Initially I believed that I messed up the stack somewhere before the for()
loop, but I checked it up multiple times ... all fine!
All Google/SE posts explain subject UB to some of the above reasons, but none of these apply for my code. Also the fact, that it works in MSVS2019/Debug and gcc shows the code works.
What do I miss?
--- UPDATE (24.08.2021 12:00) ---
I'm completely stuck, since added printf()
modifies the result and MSVS/Debug works. So how can I inspect variables?!
@Lev M There are quite some calculations before and after the shown for()
loop. That's why I skipped most of the code and just showed the snippet where I could influence the code towards working correctly. I know what should be the final result (it's just a uint64_t), and it's wrong with the Release version of MSVS. I also checked w/o the for()
loop. It's not optimized "away". If I leave it out completely, the result is again different.
@tstanisl It's just a matter of an uint64_t number. I know that input A should output B.
@Steve Summit That's why I posted (a bit desperate). I checked in all directions, isolated as much code as I could and yet ... no uninitialized variable or array out of bound. Driving me nuts.
@Craig Estey The code is unfortunately quite extensive. I wonder ... could the error also be in a part of the code which doesn't run?
@Eric Postpischil Agreed!
@Nate Eldredge I tested on valgrind (see below).
...
==13997== HEAP SUMMARY:
==13997== in use at exit: 0 bytes in 0 blocks
==13997== total heap usage: 1 allocs, 1 frees, 1,024 bytes allocated
==13997==
==13997== All heap blocks were freed -- no leaks are possible
==13997==
==13997== ERROR SUMMARY: 0 errors from 0 contexts (suppressed: 0 from 0)
--- UPDATE (24.08.2021 18:00) ---
I found the reason for the problem (after countless trial-and-errors), but no solution yet. I post more of the code.
...
int q = 5;
uint64_t a[32] = { 0 };
// a[] is filled with data
for (int i = 0; i < 32; i++) {
a[q] = (a[q] << 2) | 8;
// printf("%i \n", i); // that's the line which makes it work
}
for (int i = 0; i < 32; i++) {
a[q] = (a[q] << 3) | 3;
}
...
In fact, the MSVS/Release compiler did this:
...
int q = 5;
uint64_t a[32] = { 0 };
// a[] is filled with data
for (int i = 0; i < 32; i++) {
a[q] = (a[q] << 2) | 8;
a[q] = (a[q] << 3) | 3;
}
...
... which is not the same. Never seen such a thing!

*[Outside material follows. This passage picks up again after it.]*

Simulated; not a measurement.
{"reaction": "WCl5 + CH3OH → W(CH3O)Cl4 + HCl", "what": "Protolysis in the gas: the CH3O of CH3OH takes the place of Cl on W, and that leaves with its H.", "about": "One reaction of two uncharged molecules in the gas. The first is a precursor for atomic layer or chemical vapour deposition, a fragment of one or the product of its earlier exchanges, and the other a co-reactant, etchant, by-product or radical that it may meet. Such reactions run where doses overlap, and are only analogues of those on a surface. The reaction was listed by rule, so the same pair may react faster in another way, and its molecules may never have been made. Each is taken as a monomer, though some, such as BH3 and many of Al's, dimerise. Formulas show which atoms are joined, and no multiple bonds.", "method": {"program": "PySCF 2.15.1, in Gaussian basis sets with density fitting. Elements beyond Kr have scalar-relativistic core potentials, and lighter ones no relativity.", "search": "The learned potential OrbMol-v2 searched each molecule's shapes, conformers and spins. It sought the path from random guesses with the bonds half made, and by drawing the free molecules together, and followed each saddle down on both sides. Isomers of one complex are taken to interconvert freely.", "structures": "The lowest few forms of each molecule and the lowest path's saddles were relaxed in ωB97X-D3(BJ), in def2-TZVP with def2-SVP on C and H. So were that path's intermediates, and the reactants' complex and the deepest one where the potential binds them by over 34 kJ/mol, in one whole spin. That functional also gave the harmonic vibrations (by finite differences), the dipoles, the Hirshfeld charges and the Mayer bond orders.", "energies": "Single points on those structures in def2-TZVPD, with no counterpoise correction. ωB97M-V is the main method, and each molecule has the spin that is lowest in it. Open shells are unrestricted, and so is a singlet saddle or d complex where ωB97X-D3(BJ) finds that lower. Those states were tested for stability only in that functional, from which the others start. r²SCAN has no exact exchange, and usually puts barriers too low. Spin–orbit coupling is left out, but for the levels of free O, OH and halogen atoms, which are from separate first-order PBE0 runs in our DFT code.", "CCSD(T)": "On restricted Hartree–Fock orbitals with a frozen core, in def2-TZVPP, plus MP2's change on going to def2-QZVPP. It isn't extrapolated to a complete basis. Transition metals' outer s and p shells, and the d shells of Ga to Br and In to I, are correlated in these valence bases with no counterpoise correction, which overbinds their saddles and complexes (by 9 to 26 kJ/mol, or 16 to 39%, in three tests in MP2).", "thermal_terms": "Ideal gases at 1 bar, of rigid rotors with unscaled harmonic vibrations, each in one conformer. The entropy of modes under about 100 cm⁻¹ is damped by Grimme's formula. All the methods share these terms.", "rates": "Transition-state theory from the free reactants over each saddle, with Eckart's tunnelling. That is in series with their meeting, as hard spheres 5 Å across, and with the products' parting, by detailed balance with such a meeting (or for a single product, with its falling apart at kT/h). They're forward rates, in the limit of high pressure, with any complex in a steady state. An error of 10 kJ/mol changes one eightfold at 300 °C. The shared entropies' error can be tenfold too, and isn't in the spread."}, "known_errors": ["Against measurements on small molecules, ωB97M-V missed three of our five marks. Its reaction enthalpies are off by 7 kJ/mol on average (8%) in 27 cases with no transition metal, which passed, and by 20 (24%) in 14 with one, which missed. Its 16 rates of abstraction are off threefold on average, which passed. Its 12 other rates are off twentyfold, and their changes between like cases by 106%, which missed. The worst are its only two of transition metals: Ti(NMe2)4 with NH3 is ten million times too slow, for no known reason, and Fe(CO)4 with H2, which changes spin, 20,000 times too fast. Its 20 activation energies are off by 7 kJ/mol (42%), which missed. In that order CCSD(T), which lacks that Ti case, is off by 6%, 16%, elevenfold, eightfold and 21%. Four more cases have no calculated rate. Nearly all the rates are of silanes and germanes, and none is of Mo, W, Ru, Rh or Ir, nor of an exchange between centres, a silylation, an addition to an oxo or a transfer of O.", "In 47 random cases with a rate, most of them small, a separate search from other random starts gave one over ten times higher in 1 (2%), by 300,000 times, and over ten times lower in 2."], "molecules": {"WCl5": {"spin": "doublet", "reacting_bonds": ["W–Cl 2.30 Å, order 1.10"], "charges_e": ["W +0.51"], "dipole_D": 0.77, "symmetry_number": 6}, "CH3OH": {"spin": "singlet", "reacting_bonds": ["H–O 0.96 Å, order 0.98"], "dipole_D": 1.78, "symmetry_number": 1}, "W(CH3O)Cl4": {"spin": "doublet", "reacting_bonds": ["W–O 1.79 Å, order 1.30"], "charges_e": ["W +0.58"], "dipole_D": 4.36, "symmetry_number": 1}, "HCl": {"spin": "singlet", "reacting_bonds": ["H–Cl 1.28 Å, order 0.99"], "dipole_D": 1.26, "symmetry_number": 1}}, "reaction_enthalpy_at_298_K_kJ_mol": {"ωB97M-V": -49.3, "PW6B95-D3(BJ)": -40.0, "PBE0-D3(BJ)": -38.5, "r²SCAN-D4": -42.3, "CCSD(T)": -50.5, "range": "12.0 kJ/mol, 27% of their mean size", "signs": "agree"}, "of_which_zero_point_kJ_mol": -9.5, "reaction_entropy_at_298_K_J_mol_K": -4.6, "ωB97M-V_reaction_free_energy_at_1_bar_kJ_mol": {"100 °C": -47.3, "200 °C": -46.6, "300 °C": -46.0, "400 °C": -45.5}, "paths": [{"whole_spin": "doublet", "tries": 192, "path": "The lowest found. A lower one may exist.", "stages": [{"saddle_between": "the reactants' complex and the products' complex, by descents in DFT", "imaginary_mode_cm-1": "870i", "enthalpy_over_the_free_reactants_at_298_K_kJ_mol": {"ωB97M-V": -13.7, "PW6B95-D3(BJ)": -7.9, "PBE0-D3(BJ)": -13.7, "r²SCAN-D4": -23.1, "CCSD(T)": -15.5, "range": "15.2 kJ/mol, 103% of their mean size", "signs": "agree"}, "of_which_zero_point_kJ_mol": -8.3, "entropy_at_298_K_J_mol_K": -160.7, "parting": ["W–Cl 2.61 Å, order 0.49", "H–O 1.35 Å, order 0.27"], "forming": ["W–O 1.96 Å, order 0.83", "H–Cl 1.45 Å, order 0.66"], "charge_on_the_first_reactants_atoms_e": -0.11, "spin_on_them": 1.0, "structure_Å": "W 0.00 0.00 0.00; Cl 0.67 0.15 -2.22; Cl 1.86 1.08 0.64; Cl -2.38 -0.71 -0.81; Cl -0.78 -0.05 2.17; Cl 0.49 -2.19 0.06; C -0.84 2.76 -1.08; H 0.08 3.20 -0.68; H -0.71 2.52 -2.14; H -1.69 3.45 -0.94; O -1.13 1.56 -0.35; H -2.12 0.71 -0.70"}], "lowest_complexes_found": [{"what": "the reactants' complex", "enthalpy_over_the_free_reactants_at_298_K_kJ_mol": {"ωB97M-V": -83.3, "PW6B95-D3(BJ)": -77.7, "PBE0-D3(BJ)": -76.9, "r²SCAN-D4": -80.2, "range": "6.4 kJ/mol, 8% of their mean size", "signs": "agree"}, "entropy_at_298_K_J_mol_K": -151.0, "parting": ["W–Cl 2.33 Å, order 1.01", "H–O 0.97 Å, order 0.92"], "forming": ["W–O 2.21 Å, order 0.39", "H–Cl 2.60 Å, order 0.03"], "charge_on_the_first_reactants_atoms_e": -0.25, "spin_on_them": 0.98}]}], "rates": {"°C": [100, 200, 300, 400], "log10_rate_constant_cm3_per_molecule_and_s": {"ωB97M-V": [-12.9, -13.1, -13.2, -13.2], "PW6B95-D3(BJ)": [-13.7, -13.7, -13.7, -13.7], "PBE0-D3(BJ)": [-12.9, -13.1, -13.2, -13.2], "r²SCAN-D4": [-11.6, -12.1, -12.3, -12.5], "CCSD(T)": [-12.6, -12.9, -13.0, -13.1], "range": [2.1, 1.6, 1.4, 1.2]}, "ωB97M-V_log10_chance_per_collision": [-3.5, -3.8, -3.9, -4.0], "ωB97M-V_limited_at_300_°C_by": "a saddle", "ωB97M-V_tunnelling_factor_at_the_highest_saddle": [1.0, 1.0, 1.0, 1.0]}, "doubts": ["An open 5d shell has strong spin–orbit coupling, which is left out, and can move these energies by tens of kJ/mol.", "Some of these results are doubtful; see the notes after them."], "notes_on_the_results": {"doubts": ["Its highest saddle lies below the free reactants in electronic energy, where transition-state theory overstates the rate. No barrier was sought on the way into the complex before it."]}, "run_times": ["search over shapes, conformers and spins, with the learned potential OrbMol-v2, 4 runs (2 to 10 atoms): 10 to 38 s each on 4 vCPUs (AMD EPYC).", "ωB97X-D3(BJ) relaxations and vibrations, and single points in four functionals, in PySCF (6 atoms): 1,793 s on 16 vCPUs (AMD EPYC).", "ωB97X-D3(BJ) relaxations and vibrations, and single points in four functionals, in PySCF, 2 runs (2 to 6 atoms): 8 to 31 s each on 4 vCPUs (AMD EPYC).", "ωB97X-D3(BJ) relaxations and vibrations, and single points in four functionals, in PySCF (10 atoms): 2,235 s on 8 vCPUs (AMD EPYC).", "search for a reaction's path, with the learned potential OrbMol-v2, 2 runs (12 atoms): 254 to 256 s each on 16 vCPUs (AMD EPYC, Intel Xeon).", "ωB97X-D3(BJ) saddle search and vibrations, and single points in four functionals, in PySCF (12 atoms): 4,020 s on 8 vCPUs (AMD EPYC).", "ωB97X-D3(BJ) relaxation of a complex, its vibrations, and single points in four functionals, in PySCF (12 atoms): 3,660 s on 8 vCPUs (Intel Xeon).", "CCSD(T) in a triple-zeta basis, and MP2 in that and a quadruple-zeta one, in PySCF, 2 runs (10 to 12 atoms): 5,398 to 18,401 s each on 32 vCPUs (AMD EPYC).", "CCSD(T) in a triple-zeta basis, and MP2 in that and a quadruple-zeta one, in PySCF (6 atoms): 5,439 s on 16 vCPUs (AMD EPYC).", "CCSD(T) in a triple-zeta basis, and MP2 in that and a quadruple-zeta one, in PySCF, 2 runs (2 to 6 atoms): 4 to 21 s each on 4 vCPUs (AMD EPYC)."]}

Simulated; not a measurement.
{"formula": "Cs2GeB4S9", "space_group": "C2", "property": "electric field gradients and quadrupole couplings", "method": {"name": "r²SCAN+rVV10", "program": "dft", "known_error": "In our tests on 74 crystals, 83 quadrupole couplings of various elements lay typically 10% from the measured ones, and within 25% four times in five, though small ones can be far off."}, "notes": ["The gradients are for atoms at rest. Vzz is the tensor's principal value of largest size. A coupling is the size of eQVzz/h, for the isotope's tabulated quadrupole moment Q (Stone, IAEA, INDC(NDS)-0833, 2021). A site's number counts its element's sites in the structure's order.", "The remaining notes are on the crystal's structure and ground state.", "The gap in r²SCAN+rVV10 is typically 20 to 30% too narrow, by our tests."], "caution": "Some of these results are doubtful; see the notes after them.", "values": {"sites": {"Cs1": {"Vzz_1e21_V_per_m2": -3.1, "asymmetry": 0.14, "isotope": "133Cs", "quadrupole_coupling_size_MHz": 0.257, "highest_NQR_line_MHz": 0.055}, "Cs2": {"Vzz_1e21_V_per_m2": -1.92, "asymmetry": 0.53, "isotope": "133Cs", "quadrupole_coupling_size_MHz": 0.159, "highest_NQR_line_MHz": 0.033}, "Ge": {"Vzz_1e21_V_per_m2": -3.08, "asymmetry": 0.64, "isotope": "73Ge", "quadrupole_coupling_size_MHz": 14.6, "highest_NQR_line_MHz": 2.35}, "B1": {"Vzz_1e21_V_per_m2": 2.34, "asymmetry": 0.21, "Vzz_axis": "at 89° to its shortest bond (to S)", "isotope": "11B", "quadrupole_coupling_size_MHz": 2.29, "highest_NQR_line_MHz": 1.16}, "B2": {"Vzz_1e21_V_per_m2": -0.47, "asymmetry": 0.46, "Vzz_axis": "towards a neighbouring S", "isotope": "11B", "quadrupole_coupling_size_MHz": 0.461, "highest_NQR_line_MHz": 0.239}, "S1": {"Vzz_1e21_V_per_m2": -14.1, "asymmetry": 0.65, "isotope": "33S", "quadrupole_coupling_size_MHz": 23.6, "highest_NQR_line_MHz": 12.6}, "S2": {"Vzz_1e21_V_per_m2": 10.5, "asymmetry": 0.7, "isotope": "33S", "quadrupole_coupling_size_MHz": 17.5, "highest_NQR_line_MHz": 9.45}, "S3": {"Vzz_1e21_V_per_m2": -16.2, "asymmetry": 0.91, "isotope": "33S", "quadrupole_coupling_size_MHz": 27.2, "highest_NQR_line_MHz": 15.4}, "S4": {"Vzz_1e21_V_per_m2": 13.3, "asymmetry": 0.8, "isotope": "33S", "quadrupole_coupling_size_MHz": 22.3, "highest_NQR_line_MHz": 12.3}, "S5": {"Vzz_1e21_V_per_m2": 10.3, "asymmetry": 0.96, "isotope": "33S", "quadrupole_coupling_size_MHz": 17.3, "highest_NQR_line_MHz": 9.9}}}, "structure": {"cell": {"a": 10.941, "b": 12.805, "c": 7.586, "beta": 131.87}, "sites": [["Cs", "2a", 0, 0, 0], ["Cs", "2b", 0, 0.2378, 0.5], ["Ge", "2a", 0, 0.5094, 0], ["B", "4c", 0.0948, 0.713, 0.8224], ["B", "4c", 0.1712, 0.8547, 0.5999], ["S", "2b", 0, 0.9459, 0.5], ["S", "4c", 0.1169, 0.7493, 0.3681], ["S", "4c", 0.153, 0.4286, 0.348], ["S", "4c", 0.1795, 0.5958, 0.0057], ["S", "4c", 0.2339, 0.2796, 0.1137]], "relaxed_in": "r²SCAN+rVV10", "starting_structure": "a guess, made by putting other elements into another crystal's structure, and relaxing or resizing it with learned potentials"}, "ground_state": {"method": "r²SCAN+rVV10", "program": "dft", "energy_above_hull_meV_per_atom": 0, "magnetic_order": "none"}, "notes_on_the_results": {"notes": ["By Löwdin's projections, B1's p orbital along the axis of Vzz holds 0.63 electrons, and the two across it 0.83 each on average; B2's p orbital along the axis of Vzz holds 0.80 electrons, and the two across it 0.76 each on average. These counts move charge from anions to cations, so they compare only between sites with like neighbours, and to about 0.03 electron. In our tests such counts followed large changes of a gradient, but not always those of about 10%.", "Where the asymmetry is near 1, Vzz's sign and axis say little."]}, "run_times": {"this_property": ["r²SCAN+rVV10 single point with electric field gradients (16 atoms, 5×5×5 k-mesh): 12 s on 16 vCPUs (AMD EPYC).", "r²SCAN+rVV10 single point (16 atoms, 5×5×5 k-mesh): 12 s on 16 vCPUs (AMD EPYC).", "Together these used 6.4 vCPU-minutes."]}}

How can I force the compiler to keep the 2 for()
loops separate?
Summary:
MSVS/Release (default solution properties) optimization will change this code ...
// Code 1
...
int q = 5;
uint64_t a[32];
// a[] is filled with data
for (int i = 0; i < 32; i++) {
a[q] = (a[q] << 2) | 8;
// printf("%i \n", i); // that's the line which makes it work
}
for (int i = 0; i < 32; i++) {
a[q] = (a[q] << 3) | 3;
}
...
... into the following one, which is not the same as ...
// Code 2
...
int q = 5;
uint64_t a[32];
// a[] is filled with data
for (int i = 0; i < 32; i++) {
a[q] = (a[q] << 2) | 8;
a[q] = (a[q] << 3) | 3;
}
...
Above excerpt is slightly simplified, since not limited to constant 32 loops, but kept variable (% 8). Hence 64-bit constants can't be used as commented by a user.
Discoveries:
MSVS/Release - fails
MSVS/Debug - works
gcc/Release - works
gcc/Debug - works
MSVS/Release optimization merges the two for()
loops (Code 1) into one for()
loop (Code 2).
Fixes:
The commented printf()
provides an artificial fix this as the compiler sees the requirement to print an intermediate result.
An alternative fix would be to to use the type qualifier volatile
for a[]
.
The root of the issue is, that MSVS optimization doesn't consider that the index q
remains the same in both loops, meaning that the first loop needs to finish before the second loop starts.